Have you looked on CPAN for log parsers? I searched with 'log parse' and it yielded over 200 hits. Some (probably many) won't be relevant - some may be. It depends, in part, on which web server you are using.
Am I reading this right? Your line 10 that gives you the error is
open FILE, "$file" or die "Unable to open files";
And the $file you are trying to read, according to line 6,
#files = grep(/\.*$/,readdir(DIR));
is a file that ends with zero or more dot. Is this what you really wanted? This basically matches every file in the directory, including "." and "..". Maybe you don't have enough permission to open the parent directory for reading?
EDIT: if you only want to read all files (including hidden ones), you might want to use something like the following:
opendir(DIR, ".");
#files = readdir(DIR);
closedir(DIR);
foreach $file (#files) {
if ($file ne "." and $file ne "..") {
open FILE, "$file" or die "cannot open $file\n";
# do stuff with FILE
}
}
Note that this doesn't take care of sub directories.
I know I am way late to this discussion (ran across it while searching for grep related posts) but I am going to answer anyway:
It isn't specified clearly if these are web server logs (Apache, IIS, W3SVC, etc.) but the best tool for mining those for data is the LogParser tool from Microsoft. See logparser.com for more info.
LogParser will allow you to write SQL-like statements against the log files. It is very flexible and very fast.
Use perl from the command line, like a better grep
perl -wnl -e '/12.211.23.200/ and print;' *.log > output.txt
the benefit here is that you can chain logic far easier
perl -wnl -e '(/12.211.23.20[1-11]/ or /denied/i ) and print;' *.log
if you are feeling wacky you can also use more advanced command line options to feed perl one liner result into other perl one liners.

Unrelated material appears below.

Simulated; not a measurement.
{"formula": "Mg2NiF6", "space_group": "P4_2/mnm", "property": "lattice thermal conductivity", "of": {"temperature_K": 300}, "method": {"name": "the phonons' Boltzmann equation with three-phonon, four-phonon and isotope scattering but none by spins, and wave-like tunnelling between branches, on forces from r²SCAN+U", "program": "The DFT code, phono3py 4.13 and FourPhonon 1.3, with our own scripts for the force constants", "known_error": "In our test of r²SCAN near 300 K on 44 crystals that are bonded in three dimensions, it lay typically 13% above single crystals' measured values and 50% above polycrystals', and one in ten was off by a factor of 2. None of those was a metal or a magnet, or held hydrogen."}, "notes": ["The conductivity is a mean over directions, for the perfect lattice as it is at 0 K, whether or not that survives to this temperature.", "The force constants were fitted to the forces in 34 randomly displaced supercells, with Born charges found by perturbation theory with PBEsol+U, on the crystal as relaxed in that, with a U of 6.2 eV on Ni.", "The strongest bonds set the cubic forces' share, which says little of a loosely held atom.", "The carriers' medians are weighted by the heat that each mode carries, and that of the free path needn't be the product of the other two. These medians follow whichever modes still carry the heat, so more scattering can raise them.", "Branches are counted from the lowest at each wavevector.", "The phonons' mesh has 405 wavevectors, and a listed mode's share of the heat is that of all its equivalent wavevectors together. The modes nearest Γ also stand for the longer waves that the mesh misses, so their shares, and those of the lowest frequencies, depend on the mesh.", "Tunnelling between branches is in the conductivity, and is left out of the shares of the heat and of the medians.", "The crystal is taken as perfectly ordered, and any mixing of its elements on one kind of site, as in a solid solution, would usually lower the conductivity, and greatly if their masses differ widely.", "An element's sites are numbered in the order in which the structure lists them.", "The heat capacity and the diffusivity too are the vibrations' alone.", "Wavevectors q are in the reciprocal axes of the conventional cell.", "The remaining notes are on the crystal's structure and ground state.", "In our tests on five chlorides and bromides, the gap in r²SCAN with a U was up to 1.5 eV too narrow. We have tested no fluoride, whose gap may be several eV too narrow.", "r²SCAN+U can choose the wrong magnetic order, or give one to a crystal that really has none."], "values": {"conductivity_W_per_m_K": 14, "conductivity_by_axis_W_per_m_K": {"a": 13, "b": 13, "c": 17}, "isotopically_pure_conductivity_W_per_m_K": 15, "conductivity_in_100_nm_grains_W_per_m_K": 10, "conductivity_by_axis_within_one_100_nm_grain_W_per_m_K": {"a": 9.5, "b": 9.5, "c": 12}, "frequency_below_which_heat_is_carried_in_100_nm_grains_cm-1": {"50%": 123, "90%": 276}, "percent_of_heat_by_the_lowest_three_branches_in_100_nm_grains": 44, "lattice_thermal_diffusivity_mm2_per_s": 4.6, "isochoric_heat_capacity_MJ_per_m3_K": 3.09, "heat_carriers": {"median_free_path_nm": 25, "median_speed_km_per_s": 3.5, "median_lifetime_ps": 6.6, "percent_of_heat_capacity_that_carries_half_the_heat": 2.5}, "frequency_below_which_heat_is_carried_cm-1": {"50%": 109, "90%": 255}, "percent_of_heat_by_frequency_cm-1": {"0 to 50": 16, "50 to 100": 31, "100 to 150": 23, "150 to 200": 11, "200 to 250": 8, "250 to 300": 5, "300 to 350": 3, "over 350": 3}, "percent_of_heat_by_branch": {"1": 26, "2": 15, "3": 14, "4": 6, "5": 3, "6": 3, "7 to 54": 34}, "modes_that_carry_the_most_heat": [{"branch": 3, "at": "q = (1/9, 0, 1/5)", "equivalent_wavevectors": 8, "frequency_cm-1": 74, "speed_km_per_s": 6.8, "lifetime_ps": 15, "percent_of_heat": 3.3}, {"branch": 3, "at": "q = (1/9, 0, 0)", "equivalent_wavevectors": 4, "frequency_cm-1": 49, "speed_km_per_s": 6.0, "lifetime_ps": 28, "percent_of_heat": 3.0}, {"branch": 1, "at": "q = (1/9, 0, 1/5)", "equivalent_wavevectors": 8, "frequency_cm-1": 39, "speed_km_per_s": 3.6, "lifetime_ps": 42, "percent_of_heat": 2.6}, {"branch": 3, "at": "q = (0, 0, 1/5)", "equivalent_wavevectors": 2, "frequency_cm-1": 54, "speed_km_per_s": 7.4, "lifetime_ps": 32, "percent_of_heat": 2.2}, {"branch": 1, "at": "q = (1/9, 0, 0)", "equivalent_wavevectors": 4, "frequency_cm-1": 30, "speed_km_per_s": 3.7, "lifetime_ps": 52, "percent_of_heat": 2.1}, {"branch": 1, "at": "q = (2/9, 1/9, 1/5)", "equivalent_wavevectors": 16, "frequency_cm-1": 61, "speed_km_per_s": 4.0, "lifetime_ps": 14, "percent_of_heat": 1.6}, {"branch": 1, "at": "q = (2/9, 1/9, 0)", "equivalent_wavevectors": 8, "frequency_cm-1": 59, "speed_km_per_s": 5.4, "lifetime_ps": 15, "percent_of_heat": 1.6}, {"branch": 1, "at": "q = (1/9, 1/9, 1/5)", "equivalent_wavevectors": 8, "frequency_cm-1": 39, "speed_km_per_s": 3.2, "lifetime_ps": 33, "percent_of_heat": 1.5}], "heat_capacity_weighted_anharmonic_linewidth_percent_of_frequency": 1.3, "cubic_forces_at_classical_thermal_displacements_percent_of_harmonic": 20, "four_phonon_percent_of_heat_carrying_phonons_scattering": 7, "tunnelling_percent_of_conductivity": 5}, "structure": {"cell": {"a": 4.638, "c": 9.166}, "sites": [["Mg", "4e", 0, 0, 0.3331], ["Ni", "2a", 0, 0, 0], ["F", "4f", 0.3051, 0.3051, 0], ["F", "8j", 0.3019, 0.3019, 0.3315]], "relaxed_in": "r²SCAN+U (U = 2.4 eV on Ni)", "starting_structure": "a calculated one from the Alexandria database"}, "ground_state": {"method": "r²SCAN+U", "program": "dft", "energy_above_hull_meV_per_atom": 2, "magnetic_order": "antiferromagnetic"}, "notes_on_the_results": {"notes": ["The forces are those of the antiferromagnetic state that was calculated, at 0 K. Its spins then have less symmetry than the crystal, so the fit averages the force constants over their domains, and misses the harmonic forces by 0.6%. Heat that the spins carry is left out, and so is their scattering of phonons. That scattering would lower the lattice's part, above all where the spins are disordered. In our test at 300 K, MnF₂, MnO and MnTe, and NiO and Fe₂O₃ with a U, came out at 0.7 to 1.4 times their measured conductivities, but Cr₂O₃ at 3.4 times.", "The conductivity would be 8% higher without four-phonon scattering, and unchanged in the relaxation-time approximation.", "Our own correction for the longest sound waves, which phono3py's mesh samples poorly, gives 9% of the conductivity.", "The grains' walls are taken to scatter every phonon. The conductivity in grains includes 0.66 W/(m K) of tunnelling, which was calculated again with the walls' scattering added to the modes' widths. The values by axis within one grain include tunnelling.", "Tunnelling isn't calculated again for the mean values without four-phonon scattering and with one isotope of each element, but is held at 0.66 W/(m K).", "By the fitted force constants, the lowest optical mode at Γ is 77 cm⁻¹, moving the atoms mostly perpendicular to c, with 100% of its kinetic energy on F (68% on F2 and 32% on F1); and the lowest mode of the waves that double the cell, at Z, is 68 cm⁻¹, moving the atoms mostly perpendicular to c, with 49% of its kinetic energy on F (33% on F2 and 16% on F1), 28% on Ni and 22% on Mg. A mode can be low because its atoms are heavy, so these shares needn't show which atom is held most loosely.", "A separate calculation of its harmonic spectrum, by frozen waves, found no imaginary mode at its own wavevectors."]}, "run_times": {"this_property": ["Drawing of randomly displaced supercells: 3 s on 4 vCPUs (Intel Xeon).", "r²SCAN+U single point, 38 runs (spin-polarised): from 16 s (108 atoms, 4 k-points) to 1.7 min (180 atoms, 4 k-points) on 16 vCPUs (AMD EPYC), summing to 30 min.", "PBEsol+U single point (36 atoms, 24 k-points, spin-polarised): 30 s on 4 vCPUs (AMD EPYC).", "PBEsol+U single point (36 atoms, 90 k-points, spin-polarised): 19 s on 16 vCPUs (AMD EPYC).", "PBEsol+U relaxation (36 atoms, 24 k-points, spin-polarised, 5 steps): 23 s on 16 vCPUs (AMD EPYC).", "PBEsol+U single point with band energies, 2 runs (36 atoms, 90 k-points, spin-polarised): 37 s (bands at 30 k-points) and 58 s (bands at 54 k-points) on 16 vCPUs (AMD EPYC).", "PBEsol+U DFPT permittivity and Born charges with their ground state (36 atoms, 24 k-points, further k-points of its own for the field's response, spin-polarised): 47 s on 16 vCPUs (AMD EPYC).", "phono3py and FourPhonon, phonon Boltzmann transport with three-phonon scattering and randomly sampled four-phonon processes, after a fit of force constants to given forces (18 atoms, 405 three-phonon q-points): 2.7 min on 16 vCPUs (AMD EPYC).", "Together these used 9.5 vCPU-hours."]}}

You really need to read "Minimal Perl: For UNIX and Linux People", awesome book on this very sort of thing.
First, use grep.
But if you don't want to, here are two small improvements you can make that I haven't seen mentioned yet:
1) Change:
#files = grep(/\.*$/,readdir(DIR));
to
#files = grep({ !-d "$dir/$_" } readdir(DIR));
This way you will exclude not just "." and ".." but also any other subdirectories that may exist in the server log directory (which the open downstream would otherwise choke on).
2) Change:
print if /12.211.23.200/;
to
print if /12\.211\.23\.200/;
"." is a regex wildcard meaning "any character". Changing it to "\." will reduce the number of false positives (unlikely to change your results in practice but it's more correct anyway).